Safe coercions are implemented via a magic trait Coercible<A, B>. Instances of Coercible<A, B> exist as follows:
- Between any two types A and B such that casting via
as would be legal AND the two types have
the same size, but NOT if one is a floating-point type and the other is not.
- Between any two struct, enum, tuple, or slice types A and B, such that:
- a. Instances of
Coercible<C, D> exist for every corresponding member of A and B.
- b. All fields that have different types in A and B are visible at the location where the coercion is made.
- Optionally, other instances may exist, such as allowing an array of integers to be coerced to an array of bytes of the same size.
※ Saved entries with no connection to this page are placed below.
Computed values

With HSE06 hybrid DFT, we obtain for an As–C defect pair (As_{Si}–C_{i}) in 4H-silicon carbide a transition level above valence band (+3/+2) of 0.37 eV, a transition level below conduction band (+3/+2) of 2.77 eV, a transition level above valence band (+2/+1) of 0.88 eV, a transition level below conduction band (+2/+1) of 2.26 eV, a transition level above valence band (+1/0) of 1.77 eV and a transition level below conduction band (+1/0) of 1.37 eV.
With HSE06 hybrid DFT, we obtain for Li-site Mn (MnLi) in monoclinic LiBa2ReN4 (P21/m) (remark: further charges may be stable) a transition level above valence band (+2/+1) of 0.07 eV and a transition level below conduction band (+2/+1) of 2.75 eV.
Calculations on the F vacancy (VF) in alpha-potassium bifluoride with r²SCAN with HSE06 band edges yield a transition level above valence band (+1/-1) of 6.77 eV and a transition level below conduction band (+1/-1) of 2.62 eV.
Calculations on a Na–vacancy defect pair (NaMg–VMg) in cubic magnesium oxide (MgO) (Fm-3m) with HSE06 hybrid DFT yield a transition level above valence band (+1/0) of 0.31 eV, a transition level below conduction band (+1/0) of 6.23 eV, a transition level above valence band (0/-1) of 0.66 eV, a transition level below conduction band (0/-1) of 5.88 eV, a transition level above valence band (-1/-2) of 1.35 eV and a transition level below conduction band (-1/-2) of 5.19 eV.
With r²SCAN with HSE06 band edges, we obtain for Si-site Cr (CrSi) in alpha-silicon nitride (direct coordinates 0.08 0.51 0, Wyckoff symbol 6c) a transition level above valence band (-1/-2) of 4.86 eV and a transition level below conduction band (-1/-2) of 1.27 eV.
With HSE06 hybrid DFT, we obtain for Zn-site Li (LiZn) in cubic zinc telluride a transition level above valence band (0/-1) of 0.07 eV and a transition level below conduction band (0/-1) of 2.25 eV. Measurements on ZnTe (F-43m) find a defect level above the valence band of 60.5 meV (for Li, acceptor).
With HSE06 hybrid DFT, we obtain for S-site N (NS) in wurtzite-stannite Ag2ZnSiS4 (position 2a, x/a = 0, y/b = 0.65, z/c = 0.32) a transition level above valence band (0/-1) of 0.59 eV and a transition level below conduction band (0/-1) of 1.95 eV.
With HSE06 hybrid DFT, we obtain for Ca-site Tm (TmCa) in tetragonal CaAl2Te4 (P4/nbm) (remark: further charges may be stable; 4f levels left out) a transition level above valence band (+1/0) of 1.95 eV and a transition level below conduction band (+1/0) of 0.03 eV.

| Compound | Space group | Functional | Remark | ΔE_mix vs. P63/mmc Mg and P63/mmc Ag [meV per atom] |
|---|---|---|---|---|
| Mg3Ag | Immm | DFT (r2SCAN) | doubtful: it includes the strain energy of another functional's geometry | -99.70 |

compound & space group & system & theory & remark & result \\
\hline
Au3AsTe4 & I-42m & lattice parameters set to Cu3AsTe4 values & DFT-PBEsol & - & lowest zone-centre optic mode frequency (negative when imaginary) -36.16 cm^-1 \\
CsSnH (cesium tin hydride) & Ama2 & applied [010]–[100] shear of +0.75% & DFT-r2SCAN & - & lowest zone-centre optic mode frequency (negative when imaginary) 38.48 cm^-1 \\
Y-Co-Zn compound Y3Co2Zn & P4/mmm & - & MACE-MPA-0 (machine-learned potential) & - & lowest zone-centre optic mode frequency (negative when imaginary) 62.38 cm^-1 \\
AuGaS2 (gold gallium sulfide) & R-3m & - & DFT-r2SCAN & - & lowest zone-centre optic mode frequency (negative when imaginary) 69.77 cm^-1; 300 K lattice thermal conductivity (LTC) transverse to the c axis 5.623 W/(m K) \\
AuB & I4/mmm & on the lattice of PtB & DFT-PBEsol & - & lowest zone-centre optic mode frequency (negative when imaginary) 48.70 cm^-1 \\
TiSiO4 & I-4 & - & DFT-PBEsol & - & lowest zone-centre optic mode frequency (negative when imaginary) 20.25 cm^-1; average electronic part of the relative permittivity 2.598; directionally averaged long-wavelength refractive index 1.612; optical anisotropy Δn (ne − no) 0.000 \\
Ca-Au compound Ca2Au3 & P-3m1 & - & PET-MAD-S 1.6 (machine-learned potential) & - & lowest zone-centre optic mode frequency (negative when imaginary) 32.47 cm^-1 \\
GaScIn2N4 (gallium scandium indium nitride) & Cm & (100) plane strained biaxially by +2% & DFT-PBEsol & - & lowest zone-centre optic mode frequency (negative when imaginary) 56.72 cm^-1 \\
Ge2BiInSe5 & Cm & - & DFT-PBEsol & - & lowest zone-centre optic mode frequency (negative when imaginary) -43.73 cm^-1 \\
Zr-Rh-Al compound ZrRhAl2 & P4/mmm & - & PET-MAD-S 1.6 (machine-learned potential) & - & lowest zone-centre optic mode frequency (negative when imaginary) 131.9 cm^-1 \\
SnGe3S2Se2 & R3m & at 6 GPa & DFT-PBEsol & - & lowest zone-centre optic mode frequency (negative when imaginary) 53.62 cm^-1 \\
Sn2Zn3SSe4 & R3m & - & DFT-PBEsol & doubtful: differences from other cells or methods may come from unequal k-meshes, smearings or other settings & lowest zone-centre optic mode frequency (negative when imaginary) 33.11 cm^-1 \\
Ca3GaO (calcium gallium oxide) & Pm-3m & (001) plane strained biaxially by +0.8% & DFT (LDA) & doubtful & lowest zone-centre optic mode frequency (negative when imaginary) 108.0 cm^-1 \\
YAlCO & P63mc & - & PET-MAD-S 1.6 (machine-learned potential) & - & lowest zone-centre optic mode frequency (negative when imaginary) 104.2 cm^-1; direction-averaged lattice contribution to the thermal conductivity at room temperature 18.61 W/(m K); 300 K lattice thermal conductivity (LTC) transverse to the c axis 18.46 W/(m K); lattice thermal conductivity parallel to c (300 K) 18.90 W/(m K); average lattice thermal conductivity of the isotopically pure crystal at room temperature 18.62 W/(m K) \\
CaSeO4 & Pmn21 & - & DFT-r2SCAN & - & lowest zone-centre optic mode frequency (negative when imaginary) 81.81 cm^-1; direction-averaged lattice contribution to the thermal conductivity at room temperature 1.717 W/(m K); average lattice thermal conductivity of the isotopically pure crystal at room temperature 1.721 W/(m K) \\
Ni-Au-Sn compound Ni3AuSn2 & P-3m1 & - & PET-OMat-S (machine-learned potential) & - & lowest zone-centre optic mode frequency (negative when imaginary) 56.46 cm^-1 \\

Coercible<A,B> looks as follows:
use std::mem;
unsafe trait Coercible<A, B> {
#[inline(always)]
fn coerce(a: A) -> B {
unsafe { mem::transmute(a) }
}
}
Creating instances of Coercible manually is nonsensical and a compile-time error. Alternatively, it may be possible for users to opt-in manually by implementing it. This doesn’t break Rust’s safety guarantees, since Coercible is an unsafe trait.
Because of rule 2b, it is not possible to use Coercible to circumvent privacy restrictions.
The inspiration for this comes entirely from GHC’s Coercible typeclass and matching function coerce, which serve the same purpose as here.